Acids And The Taste And Flavor Of Coffee

A little known fact is that acids in coffee make all the difference in taste. Coffee beans can have varying levels of acidity depending on where and how they were grown. This depends on several factors, including the following.

  • The altitude the coffee was cultivated. Higher the altitude, the higher the acid content of the beans.
  • Higher caffeine content is often directly related to higher acidity.
  • Darker roasts will yield lower levels of acidity. 

These are just a few things to take into account. As stated before, different acids bring out different tastes in coffee. Acids in coffee complement the flavors of the coffee, heightening the flavors. 

Without acids, coffee would taste rather bland. In the absence of cupping notes, most gourmet coffees would feel rather dismal. Besides, the health benefits of some of the acids cannot be ignored. Chlorogenic Acid, for example, is linked to several health benefits of coffee.  

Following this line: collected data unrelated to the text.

Simulation summary

DFT (PBEsol) run on tetragonal ordered ZnSe₀.₂Te₀.₈ (space group I4̄) finished: lattice constant a = 9.458 angstrom, c = 5.981 angstrom, crystallographic density D_x = 5.688 g/cm3, average nearest-neighbor distance ⟨d_NN⟩ = 2.540 angstrom
rVV10 run on hexagonal BN (boron nitride) (space group P6₃/mmc) finished: lattice constant a = 2.516 angstrom, crystallographic density D_x = 2.248 g/cm3, average nearest-neighbor distance ⟨d_NN⟩ = 1.452 angstrom, shortest B nearest-neighbour distance = 1.452 angstrom, maximum first-shell B–neighbour separation r_max = 1.452 angstrom; vs lab value: a = 2.504, c = 6.6 Å (hexagonal, graphite-type), density = 2.27 g/cm³ (hexagonal, ceramic, sintered)
DFT (PBEsol) run on CoNiAl2 (space group P2/m) finished: lattice constant a = 4.165 angstrom, unit-cell parameter b = 2.695 angstrom, c = 4.658 angstrom, crystallographic density D_x = 5.873 g/cm3, average nearest-neighbor distance ⟨d_NN⟩ = 2.479 angstrom, cell angle beta (conventional cell) = 111.9 °
r2SCAN+D3(BJ) run on orthorhombic ReNb₂WS₈ (space group Pmm2), -3% biaxial strain parallel to (001) finished: lattice constant a = 3.128 angstrom, unit-cell parameter b = 11.86 angstrom, c = 5.646 angstrom, crystallographic density D_x = 6.442 g/cm3, average nearest-neighbor distance ⟨d_NN⟩ = 2.399 angstrom, shortest W nearest-neighbour distance = 2.393 angstrom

Simulation summary

Q: What does rev-vdW-DF2 give for adsorbed N atom on Mo(111)?
A: The minimum bond length from adsorbed-species nitrogen to surface molybdenum is 2.03 angstrom.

Calculated properties

WMo3 [Fm-3m], Fe substituting for Mo (next to 4 Mo and 4 W), 8.33% Fe by DFT (PBEsol) (remark: doubtful: the moment doesn't fit the electron count, so bands are partly filled on this k-mesh) => computed E_LUMO − E_HOMO 0.000 eV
Calculated properties

clean (100) face of silicon with p(2×2)-ordered buckled dimers, band of the antisymmetric C-H stretch of CH3 bonded to N (the lower in wavenumber of 2 such; 2 modes per cell) at the reacting site after the step SiMe3(NMe2) → SiMe3* + NMe2*, in-plane cell area of 1.2 nm² by r2SCAN+rVV10 (remark: the product may have lower forms) → harmonic wavenumber of the band's lowest mode 2997 cm-1, harmonic wavenumber of the band's highest mode 3006 cm-1
amorphous SiO2 slab bearing 4.1 OH per square nanometer of surface, band of the symmetric C-H stretch of CH3 bonded to N (2 modes per cell) at the reacting site after the step O-H* + SiMe3(NMe2) → O-SiMe2(NMe2)* + CH4, in-plane cell area of 1.5 nm² by r2SCAN+rVV10 (remark: such values missed their lab check in r2SCAN+rVV10; one small patch, and a learned potential made the glass; noisy force constants; the product may have lower forms) → harmonic wavenumber of the band's lowest mode 2967 cm-1, harmonic wavenumber of the band's highest mode 2989 cm-1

DFT results

Task: estimate the DFT (PBE) result for the (11-20) surface of CdS (P63/mmc) (7.6 Å film).
Answer: surface energy σ 0.19 J m⁻²

Task: estimate the DFT (LDA) result for Sb substituting for Ti in a sheet of TiTe2 (14.3% Sb).
Answer: thickness between the outermost atoms 3.497 Å, mean dopant–neighbour distance over the 6 closest atoms 2.951 Å and ΔA_atom/A_atom 5.375 %

Task: estimate the DFT (PBEsol) result for NbVO₅ (Cm, #8).
Answer: length of lattice vector a 12.25 Å, unit-cell parameter b 3.699 Å, unit-cell parameter c 4.009 Å, ρ 4.092 g cm⁻³, average nearest-neighbor distance 1.758 Å and lattice parameter β (conventional cell) 90.81 deg

Q: What does PBEsol+U give for BaSrHf₂O₆ (Cmmm, #65)?
A: The incompressibility is 162 GPa.

Q: What does DFT (LDA) give for CaZn5 (P6/mmm) (remark: doubtful)?
A: The DOS within ~0.4 eV of E_F is 0.343 states/eV per atom.

Task: estimate the SevenNet-l3i5 (machine-learned potential) result for ordered Sn₀.₅Si₀.₅O₂ (C222₁, #20).
Answer: incompressibility 8 GPa

Task: estimate the DFT (r2SCAN) result for a (110) slab of PbSnO₃ (Cmcm, #63) (6.2 Å slab).
Answer: surface energy σ 0.86 J m⁻²

Task: estimate the DFT (r2SCAN) result for Sn₄Cu₃Au (P3̄m1, #164).
Answer: DOS within ~0.4 eV of E_F 0.341 states/eV per atom

Q: What does DFT (PBEsol) give for a (001) slab of Cd (I4/mmm, #139) (4.3 Å slab)?
A: The surface energy σ is 0.83 J m⁻².
In experiments on Cd (phase not stated), the mean surface energy is 0.675 J/m² (563 to 573 K).

Q: What does PBE+D3(BJ) give for a two-dimensional structure of Hf₂SSeTe₂ (Pm, #6) (1L)?
A: The cleaving energy is 0.44 J m⁻².

Q: What does WC give for a (110) slab of chalcopyrite CuInS₂ (I4̄2d, #122) (7.9 Å slab)?
A: The electron affinity is 4.39 eV.
Experimentally, CuInS2 (chalcopyrite, I-42d) has an electron affinity of 4.04 eV.

Task: estimate the optB88-vdW result for rock-salt ZnO.
Answer: v_L (polycrystal) 6.950 km s⁻¹, speed of sound (shear waves, polycrystal) 3.684 km s⁻¹ and elastic Debye temperature θ_D 570.0 K
Experimentally, ZnO (P63mc) has a transverse speed of sound of 2.84 km/s (293 K) and a Debye temperature of 416 K. Experimentally, ZnO (hexagonal, point group 6mm, P63mc) has a longitudinal speed of sound of 6400 m/s (single crystal, extensional mode).

Task: estimate the rev-vdW-DF2 result for a neutral Cu interstitial in WMoS4 (P-6m2) (24-atom cell).
Answer: maximum host-atom displacement 0.181 Å

Task: estimate the mBJ result for CdZn₃S₂Se₂ (P3m1, #156).
Answer: theoretical largest eigenvalue gap in the neighborhood of the Fermi level 2.139 eV and theoretical HOMO-LUMO gap 2.139 eV

Task: estimate the SevenNet-0 (machine-learned potential) result for Pb3HfZrTiO9 (P3m1).
Answer: average volume per atom 14.2 Å3/atom

Task: estimate the r2SCAN+D3(BJ)-ATM+SOC result for HfZrTi₂Si₈ (Amm2, #38).
Answer: DOS within ~0.4 eV of E_F 0.247 states/eV per atom

Q: What does bond-order (force field) give for ordered CdTe₀.₃₇₅Se₀.₆₂₅ (Cm, #8)?
A: The average volume per atom is 29.8 Å3/atom.

Task: estimate the DFT (PBE) result for a (100) slab of TiNiGe (Pnma, #62) (6.2 Å slab).
Answer: vacuum work function 2.64 eV

Task: estimate the PBE+D3(BJ) result for SnP₂O₆ (R3, #146).
Answer: length of lattice vector a 5.133 Å and unit-cell parameter c 16.66 Å

Q: What does rSCAN give for a Sn dopant on an Al site in LiAlS₂ (R3m, #160) (1 in every 7 substituted) (remark: doubtful: it includes the strain energy of another functional's geometry)?
A: The substitution energy is 2.51 eV.

Q: What does DFT (LDA) give for the (100) surface of Sc2S2Se (I-4m2) (7.5 Å film)?
A: The surface energy σ is 0.58 J m⁻².

Task: estimate the DFT (PBEsol) result for a (010) slab of Cd₃ZnSSe₃ (Cm, #8) (6.2 Å slab).
Answer: average nearest-neighbor distance 2.460 Å, vertical distance between the film's topmost and bottommost nuclei 4.703 Å and minimum interatomic distance 2.318 Å

Task: estimate the PBEsol+D3(BJ) result for a (100) slab of Ga₃As₂Bi (I4̄m2, #119) (8.5 Å slab) (remark: doubtful: it includes the strain energy of another functional's geometry).
Answer: surface energy σ 0.79 J m⁻²

Task: estimate the PBE+D3(BJ) result for Mg substituting for Li in LiC (Immm) (under -1.5% of biaxial strain in the (100) plane, 12.5% Mg).
Answer: theoretical largest eigenvalue gap in the neighborhood of the Fermi level 2.913 eV and theoretical HOMO-LUMO gap 0.000 eV

Task: estimate the DFT (r2SCAN) result for a two-dimensional structure of Hf₃Se₅S.
Answer: length of lattice vector a 6.485 Å and thickness between the outermost atoms 3.122 Å

Task: estimate the DFT (PBEsol) result for a (010) slab of ordered NbAs₀.₅P₀.₅ (Imm2, #44) (3.4 Å slab) (remark: doubtful: it includes the strain energy of another functional's geometry).
Answer: surface energy σ 2.11 J m⁻²

Task: estimate the PBE+D3(BJ) result for neutral antisite Hf on the Ti sublattice (site 1 of 2) in HfTi₂ZrS₈ (P2/m, #10) (supercell of 24 atoms).
Answer: average nearest-neighbor outward relaxation at the defect site 0.075 Å and maximum host-atom displacement 0.078 Å

Q: What does MACE-MPA-0 (machine-learned potential) give for a neutral Cl-site vacancy (site 4 of 4) in Nb₃Cl₈ (P3̄m1, #164) (44-atom cell, Cl-rich growth conditions) (remark: doubtful: it includes the strain energy of another functional's geometry)?
A: The E_form is 3.29 eV.

Task: estimate the DFT (LDA) result for the (11-20) surface of ThPb (R-3m) (8.7 Å film).
Answer: DOS within ~0.2 eV of E_F 0.844 states/eV per atom

Q: What does DFT (PBEsol) give for a (111) slab of VZn₃ (Pm3̄m, #221) (4.3 Å slab)?
A: The DOS within ~0.2 eV of E_F is 1.161 states/eV per atom.

Task: estimate the SevenNet-0 (machine-learned potential) result for Rh₃Co₂Ru₇ (P6̄2m, #189).
Answer: G_H 46.28 GPa, E_VRH 129.7 GPa, highest Gamma-point phonon wavenumber of the calculated cell 238.4 cm-1, excess enthalpy over a mechanical mixture of P6̄m2 RhCo₃ and P6̄m2 RhRu₃ 54.83 meV per atom, Voigt-Reuss-Hill Poisson ratio ν_VRH 0.401 and v_L (polycrystal) 4.936 km s⁻¹

Q: What does PET-MAD-S 1.6 (machine-learned potential) give for a (110) slab of B2 HfRu (6.8 Å slab)?
A: The surface energy σ is 2.68 J m⁻².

Tangy, sharp, fruity, bright, sweet, bitter, chocolatey, light… all of these words are used to describe some of the best-tasting coffees in the world. The truth is that without any acid in coffee, the beverage will simply be flat, and unappealing. 

Acids in coffee bring out the hints of fruit, light sweetness, and hints of crisp light taste. The aroma will also be affected depending on the level of acidity.  

The acidity in coffee will allow you to taste the characteristics of where the coffee was harvested. Fruity flavors and floral aroma, the cupping notes of milk chocolate, and honey and more! Without acids, coffee simply won’t taste the same. 

But what to do if you cannot tolerate high levels of acidity? 

How to Reduce Acidity in Coffee

If after you enjoy your cup of joe, you feel heartburn, have issues like GERD, or similar discomfort, it’s time to think of ways of reducing coffee acidity

Now, this does not necessarily need to be a bad thing. There are different ways to get a great cup of coffee with a lower pH level. Consuming a low acid coffee does not mean your coffee will not be as good as the ones you’re used to enjoying.

Although acid-free coffee does not exist, there are ways on how to reduce the acidity in coffee. To help reduce the level of acidity in your coffee you can:

  • Purchase coffees that are grown at lower elevations.
  • Seek darker roasts, these tend to be a bit more bitter, but they are lower on the acidity level.
  • Add milk to your coffee. Milk is a natural stabilizer and can help neutralize some of the acids in the coffee.
  • Opt for Arabica beans, which generally have lower levels of acid
  • Make sure your coffee grounds are not too coarse, as these tend to highlight the acid level
  • Watch your brew time, if you brew your coffee for too long a time, you will also have higher levels of acid.
  • Add a pinch of salt, adding ¼ teaspoon for every 6 tablespoons of coffee grounds is enough to lower acidity, without tasting the salt.
  • Add a pinch of baking soda, like salt, it will act as an acid reducer for your coffee.
  • Brew with eggshells — I know this sounds a bit strange, but eggshells are naturally alkaline. Brewing with eggshells will balance your brew, and remove any bitter or over-extracted flavors.
  • Use an acid reducer/antacid before or right after you drink your coffee.
  • Avoid reheating your coffee, as this will keep releasing acids and increase acidity levels.
  • Use hard water when brewing, hard water contains calcium, which is an acid neutralizer. 
  • Use paper filters instead of a metal mesh, a paper filter will absorb some of the oils and compounds that make coffee more acidic.

Cold Brews Aren’t Lower In Acidity

Often, suggestions for a lower coffee acidity encourage the use of cold brew coffee. However, that is not entirely true. While a cold brew renders a smoother brew, it won’t fully release the oils in the coffee grounds. At first glance, this makes cold brew coffee seem less acidic.

There isn’t much truth to that theory. As research shows, cold brew is nearly as acidic as regular coffee. 

The temperature of brewing, therefore, isn’t as relevant to the acidity of coffee. The way to lower acidity isn’t through a change in choosing cold brews over regular coffee. Just like a normal hot brew, you should follow some of the suggestions to lower the acidity in your coffee.

The Acidity And pH Of Coffee

Knowing the pH of coffee is a simple way of deciding whether our favorite coffee is acidic or alkaline. Conventionally, the pH of coffee lies in the range of 4.85 to 5.1. Therefore, the final verdict is that all coffee is acidic. 

If drinking coffee gives you any sort of discomfort, you must look for different methods of consuming it.

Changing the roast can help reduce the acidity. Play around with your choices of coffee beans to look for a suitable one. Add a dash of milk or salt. Some brands also chemically treat their coffee to be low acid coffee.

In this way, you can ensure that you can enjoy your cup of java every day without any of the troublesome consequences.